One of the premier positives of the rocky 2025-26 Miami Heat season was how many of their young players progressed, namely Kel’el Ware, Jaime Jaquez Jr. and Pelle Larsson.
Ware, in particular, showcased several flashes of stardom — even though consistency still lacked from the sophomore big. Nevertheless, Ware turned in a productive year across 77 games, averaging 11.0 points and nine rebounds across 22.1 minutes per game.
During his end-of-season press conference last week, Heat star and captain Bam Adebayo, who oftentimes played alongside Ware, shared an interesting perspective as to why Ware can be “great.”
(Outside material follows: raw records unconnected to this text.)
Relaxed structures: Ga4TeSe2S

Biaxial strain was applied to Ga4TeSe2S in the (0001) plane. Positive strain is tensile. Indices refer to the conventional cell of the ordered crystal (R3m). The atoms and the rest of the lattice relaxed, so that the only stress is the imposed one.

Ga4TeSe2S (R3m), -2.4% biaxial strain in the (0001) plane, relaxed in PBE+D3(BJ) (VASP):
{"group": "R3m", "cell": {"a": 3.722, "c": 48.386}, "sites": [["Ga", "3a", 0, 0, 0.0489], ["Ga", "3a", 0, 0, 0.505], ["Ga", "3a", 0, 0, 0.5555], ["Ga", "3a", 0, 0, 0.9986], ["S", "3a", 0, 0, 0.3106], ["Se", "3a", 0, 0, 0.8134], ["Se", "3a", 0, 0, 0.9135], ["Te", "3a", 0, 0, 0.4121]]}

Ga4TeSe2S (R3m), -1.2% biaxial strain in the (0001) plane, relaxed in PBE+D3(BJ) (VASP):
{"group": "R3m", "cell": {"a": 3.767, "c": 48.029}, "sites": [["Ga", "3a", 0, 0, 0.0017], ["Ga", "3a", 0, 0, 0.4443], ["Ga", "3a", 0, 0, 0.4951], ["Ga", "3a", 0, 0, 0.9509], ["S", "3a", 0, 0, 0.6894], ["Se", "3a", 0, 0, 0.0865], ["Se", "3a", 0, 0, 0.1865], ["Te", "3a", 0, 0, 0.588]]}

Ga4TeSe2S (R3m), +1.2% biaxial strain in the (0001) plane, relaxed in PBE+D3(BJ) (VASP):
{"group": "R3m", "cell": {"a": 3.859, "c": 47.241}, "sites": [["Ga", "3a", 0, 0, 0.0023], ["Ga", "3a", 0, 0, 0.4437], ["Ga", "3a", 0, 0, 0.4955], ["Ga", "3a", 0, 0, 0.9506], ["S", "3a", 0, 0, 0.6893], ["Se", "3a", 0, 0, 0.0864], ["Se", "3a", 0, 0, 0.1864], ["Te", "3a", 0, 0, 0.5881]]}

Ga4TeSe2S (R3m), +2.4% biaxial strain in the (0001) plane, relaxed in PBE+D3(BJ) (VASP):
{"group": "R3m", "cell": {"a": 3.905, "c": 46.814}, "sites": [["Ga", "3a", 0, 0, 0.0026], ["Ga", "3a", 0, 0, 0.4434], ["Ga", "3a", 0, 0, 0.4957], ["Ga", "3a", 0, 0, 0.9503], ["S", "3a", 0, 0, 0.6893], ["Se", "3a", 0, 0, 0.0864], ["Se", "3a", 0, 0, 0.1864], ["Te", "3a", 0, 0, 0.5881]]}

Ga4TeSe2S (R3m), +2.4% biaxial strain in the (0001) plane, other dimensions held, relaxed in PBE+D3(BJ) (VASP):
{"group": "R3m", "cell": {"a": 3.905, "c": 47.641}, "sites": [["Ga", "3a", 0, 0, 0.0021], ["Ga", "3a", 0, 0, 0.4438], ["Ga", "3a", 0, 0, 0.4954], ["Ga", "3a", 0, 0, 0.9507], ["S", "3a", 0, 0, 0.6886], ["Se", "3a", 0, 0, 0.0871], ["Se", "3a", 0, 0, 0.1857], ["Te", "3a", 0, 0, 0.5888]]}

“I feel like he can be great.” he said. “I feel like Kel’el is a lot more comfortable when I’m out there just because somebody’s actively talking to him. And that might be aggravating, but that was [Dwyane Wade] when I was rookie, when I was a second-year player. He used to piss me all of the time because he used to always talk to me. Him and [Udonis Haslem] — one was in the game aggravating me and then I would come to the bench and then it was UD getting on my nerves.
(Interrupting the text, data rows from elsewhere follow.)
Relaxed structures: VHf2NbC4

In VHf2NbC4, every Nb atom was replaced by Mo or W. Each began in the structure of VHf2NbC4, and the atoms and the lattice relaxed within its symmetry.

VHf2MoC4 (Pmmm), relaxed in PBEsol:
{"group": "Pmmm", "cell": {"a": 3.134, "b": 4.4, "c": 6.276}, "sites": [["C", "1e", 0, 0.5, 0], ["C", "1g", 0, 0.5, 0.5], ["C", "2s", 0.5, 0, 0.2577], ["Hf", "2t", 0.5, 0.5, 0.2518], ["Mo", "1a", 0, 0, 0], ["V", "1c", 0, 0, 0.5]]}

VHf2WC4 (Pmmm), relaxed in PBEsol:
{"group": "Pmmm", "cell": {"a": 3.137, "b": 4.403, "c": 6.271}, "sites": [["C", "1e", 0, 0.5, 0], ["C", "1g", 0, 0.5, 0.5], ["C", "2s", 0.5, 0, 0.2522], ["Hf", "2t", 0.5, 0.5, 0.2529], ["V", "1c", 0, 0, 0.5], ["W", "1a", 0, 0, 0]]}

Relaxed crystal structures

HgBr2 (Cmc21), relaxed in r2SCAN+D4:
{"group": "Cmc2_1", "cell": {"a": 4.549, "b": 6.867, "c": 12.603}, "sites": [["Hg", "4a", 0, 0.1633, 0], ["Br", "4a", 0, 0.1085, 0.3698], ["Br", "4a", 0, 0.4355, 0.13]]}

HgI2 (Cmc21), relaxed in r2SCAN+D4:
{"group": "Cmc2_1", "cell": {"a": 4.734, "b": 7.47, "c": 13.905}, "sites": [["Hg", "4a", 0, 0.1539, 0], ["I", "4a", 0, 0.1013, 0.3676], ["I", "4a", 0, 0.41, 0.1322]]}

HgBr (I4/mmm), relaxed in r2SCAN+D4:
{"group": "I4/mmm", "cell": {"a": 4.668, "c": 11.262}, "sites": [["Hg", "4e", 0, 0, 0.1145], ["Br", "4e", 0, 0, 0.3434]]}

HgBr4 (I4/m), relaxed in r2SCAN+D4:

“You need that if you want to tap into your ceiling if you want to get to places where you don’t think you can get. You need those conversations; you need those buildups; you need those honest conversations … It’s helped me, so my job is to help him.”
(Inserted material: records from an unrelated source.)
Relaxed point defects in HfScN (R3m)

Each is one defect in a periodic cell, named by the atoms that it adds and removes. Nearby atoms may have rearranged, and its site needn't be the most stable one. Unless it was free, the lattice is the bulk crystal's, which may come from another functional.

O in place of one N atom (Hf27N26OSc27, net moment 4.2 μB), relaxed in r2SCAN:
81
Lattice="-3.1917 3.6855 15.5459 -7.9792 -4.6068 15.5459 -1.5958 -0.9214 31.0918" pbc="T T T"
N -1.582 -0.913 6.502
Hf -3.189 -1.841 10.489
Hf -1.591 0.922 10.49
Hf -4.784 -2.762 12.97
Hf -3.19 0 12.969
Hf -7.976 -4.605 15.546
Hf -6.377 -1.84 15.539
Hf -3.188 -1.841 15.545
Hf -4.784 0.919 15.538
Hf -1.594 0.919 15.538
N -6.387 -3.688 16.839
N -4.785 -0.919 16.826
N -1.592 -0.919 16.827
N -3.188 1.852 16.839
Sc -4.785 -2.762 18.137
Sc -3.188 0.002 18.137
O -7.977 -4.605 19.448
N -6.387 -1.853 19.449
N -3.188 -1.841 19.449
N -4.778 0.935 19.449
Sc -6.35 -3.666 20.716
Sc -4.783 -0.919 20.69
Sc -1.593 -0.92 20.69
Sc -3.189 1.81 20.718
N -7.976 -2.774 22.048
N -4.793 -2.767 22.051
N -6.38 0.001 22.066
N -3.189 0.011 22.05
Sc -7.975 -4.605 23.245
Sc -6.38 -1.836 23.254
Sc -3.188 -1.84 23.25
Sc -4.79 0.922 23.255
Hf -6.382 -3.684 26.037
Hf -7.976 -0.919 26.038
Hf -4.785 -0.919 26.034
Hf -1.592 -0.919 26.034
Hf -3.189 1.846 26.036
Hf -7.976 -4.605 28.514
Hf -9.574 -1.841 28.513
Hf -6.381 -1.843 28.514
Hf -3.189 -1.841 28.512
Hf -4.787 0.923 28.515
Hf -6.38 -3.684 31.088
Hf -7.973 -0.917 31.084
Hf -4.788 -0.917 31.084
Hf -3.193 1.846 31.084
N -7.98 -2.76 32.381
N -4.781 -2.76 32.381
N -6.38 0.001 32.372
N -3.182 -0.002 32.385
Sc -7.975 -4.604 33.682
Sc -9.545 -1.857 33.66
Sc -3.216 -1.857 33.659
Sc -6.38 -1.842 33.681
Sc -4.784 0.923 33.683
N -9.579 -3.671 34.994
N -6.38 -3.684 34.996
N -7.99 -0.92 34.995
N -4.77 -0.92 34.995
Sc -7.976 -2.762 36.237
Sc -4.784 -2.762 36.237
Sc -6.38 0.003 36.236
Sc -3.219 0.019 36.264
N -7.976 -4.605 37.612
N -9.582 -1.835 37.594
N -6.381 -1.84 37.612
N -4.776 0.918 37.596
Sc -9.567 -3.686 38.801
Sc -6.379 -3.683 38.794
Sc -7.972 -0.922 38.8
Sc -4.788 -0.924 38.801
Hf -7.976 -2.763 41.584
Hf -6.38 0.001 41.58
Hf -9.573 -3.686 44.059
Hf -7.978 -0.919 44.06
N -9.572 -1.845 47.927
Sc -9.572 -3.652 49.206
Sc -7.977 -0.919 49.227
N -11.16 -2.774 50.54
Sc -9.572 -1.84 51.783
Sc -11.167 -2.757 54.346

The Kel’el Ware-Bam Adebayo tandem was still a mixed bag in 2025-26:
One of the bigger storylines throughout the season revolved around Ware and Adebayo’s playing time — or lack thereof — together. Through the first three months, the duo looked horrendous. But an early February bout against the lowly Washington Wizards flipped the script, thus gaining more trust from Heat head coach Erik Spoelstra.
It was still a mixed bag, but Ware-Adebayo together finished with plus-6.7 NET, a steady improvement from the plus-4.2 NET a year ago, according to Cleaning The Glass. However, it is slighly deceiving.
They feasted on poor frontcourts, while struggled to find consistency against anything average or better. Across 189 minutes against bottom-10 teams, they were a plus-30.1; in 250 minutes against defenses ranked in the top-half, they were a dismal minus-9.7.
While it’s imperative they continue to build more comfortability with one another next year, it’s just as important they develop more consistency against stiffer competition to justify those minutes. We’ve seen Adebayo hold the fort; we’ve seen, at times, Ware hold down the fort.
Now it would behoove the Heat to figure out how both can do it together.